In creative work, votes eliminate the interesting edges, because votes result in subtracting rather than adding, leaving only the boring residue that no one hated enough to vote off the island.
Another brilliant article from Jason Cohen here. The shared examples highlight so clearly the wisdom of crowds when there’s a clear right outcome. But with anything creative that is almost never the case. As the example describes, trying to find a meal that pleases everyone will only result in something bland. Building something new and using the wisdom of crowds is therefore likely to suffer the same fate.
This is a part of product management that I often struggle with. A lot of literature (using the term lightly to also include a heavy dose of “thought leadership”) discusses the merits of regularly talking to customers. Understanding their problem to therefore determine the solution that gets them to spend more money, time, effort with your product. This makes a lot of sense for a mature product where your goal is perhaps to nudge a few metrics in the right direction. But creating something new, from scratch, something genuinely innovative - does it work in the same way? Doesn’t applying these techniques and practices in that scenario only increase the chances of producing a bland meal?
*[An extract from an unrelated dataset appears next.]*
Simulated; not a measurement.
{"formula": "Ba3Fe2RuO9", "space_group": "P6_3mc", "property": "Bader charges", "method": {"name": "r²SCAN+U (U = 2.5 eV on Fe), with Bader's analysis of the density", "program": "our DFT code", "known_error": "In our tests on over 100 crystals, our DFT code's and VASP's mean charges of an element differed by 0.01 e in the median, and by about 0.3 e at most, in perchlorates, where our DFT code's match a calculation with all the electrons."}, "notes": ["Sites are numbered by element in the order of the structure's list, and are given only where an element's atoms differ by 0.05 e or more.", "A Bader charge is not an oxidation state: in a salt it's usually smaller, and in an alloy it also counts how the atoms share the space.", "Our own script averages the atoms' charges, and gives any maximum of the density on a bond between two like atoms of a non-metal or metalloid to those atoms.", "Electrons between the atoms, as in an electride, count as an atom's unless the density has a maximum there.", "The remaining notes are on the crystal's structure and ground state.", "r²SCAN+U can choose the wrong magnetic order, or give one to a crystal that really has none."], "caution": "The crystal's structure or ground state is in some doubt; see the notes after the results.", "values": {"mean_charges_e": {"Ba": 1.61, "Fe": 1.88, "Ru": 2.15, "O": -1.19}, "charges_of_unlike_sites_e": {"O1": -1.14, "O2": -1.29, "O3": -1.14}, "mean_basin_volumes_Å3": {"Ba": 21.5, "Fe": 7.5, "Ru": 9.2, "O": 12.5}}, "structure": {"cell": {"a": 5.742, "c": 14.094}, "sites": [["Ba", "2a", 0, 0, 0], ["Ba", "2b", "1/3", "2/3", 0.1564], ["Ba", "2b", "1/3", "2/3", 0.8409], ["Fe", "2a", 0, 0, 0.2418], ["Fe", "2b", "1/3", "2/3", 0.6044], ["Ru", "2b", "1/3", "2/3", 0.4091], ["O", "6c", 0.1711, 0.8289, 0.3352], ["O", "6c", 0.1657, 0.8343, 0.6698], ["O", "6c", 0.485, 0.515, 0.4956]], "relaxed_in": "r²SCAN+U (U = 2.5 eV on Fe)", "starting_structure": "a guess, made by putting other elements into another crystal's structure, and relaxing or resizing it with learned potentials"}, "ground_state": {"method": "r²SCAN+U", "program": "our DFT code", "energy_above_hull_meV_per_atom": 0, "magnetic_order": "antiferromagnetic", "kind_of_order_is_decided_in_this_method": false}, "notes_on_the_results": {"notes": ["The remaining notes are on the crystal's structure and ground state.", "The magnetic order is undecided, since the lowest states are too close to rank with confidence.", "Against the structure on which the magnetic orders were first compared, the lowest one's relaxation shifts atoms by up to 0.06 Å.", "The ground state's Fermi level lies about 0.1 eV below a gap of about 0.7 eV, with 2 holes between them for every 30 atoms.", "The crystal comes out as a metal with its U, which suits insulators: a U favours moments, and an order of charges or orbitals that would open a gap can be missed.", "The ground state leaves out spin–orbit coupling, which is strong on Ru, and can change or remove the moments, and with them the order and any gap."]}, "run_times": {"this_property": ["Our DFT code, r²SCAN+U single point with Bader charges (30 atoms, 324 k-points, spin-polarised): 98 s on 16 vCPUs (AMD EPYC)."]}}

Perhaps this is why many founders - whilst often very adept with product - often shy away from more formal theories. Of course, the need to communicate with customers - and every other stakeholder - is vital to learn and improve. But at least in the early stages it should be one of many inputs to your creativity. One that perhaps starts small and grows over time as your product matures. If you’re starting from scratch and don’t have enough conviction that there’s something there, the wisdom of crowds won’t help you create something genuinely new and exciting.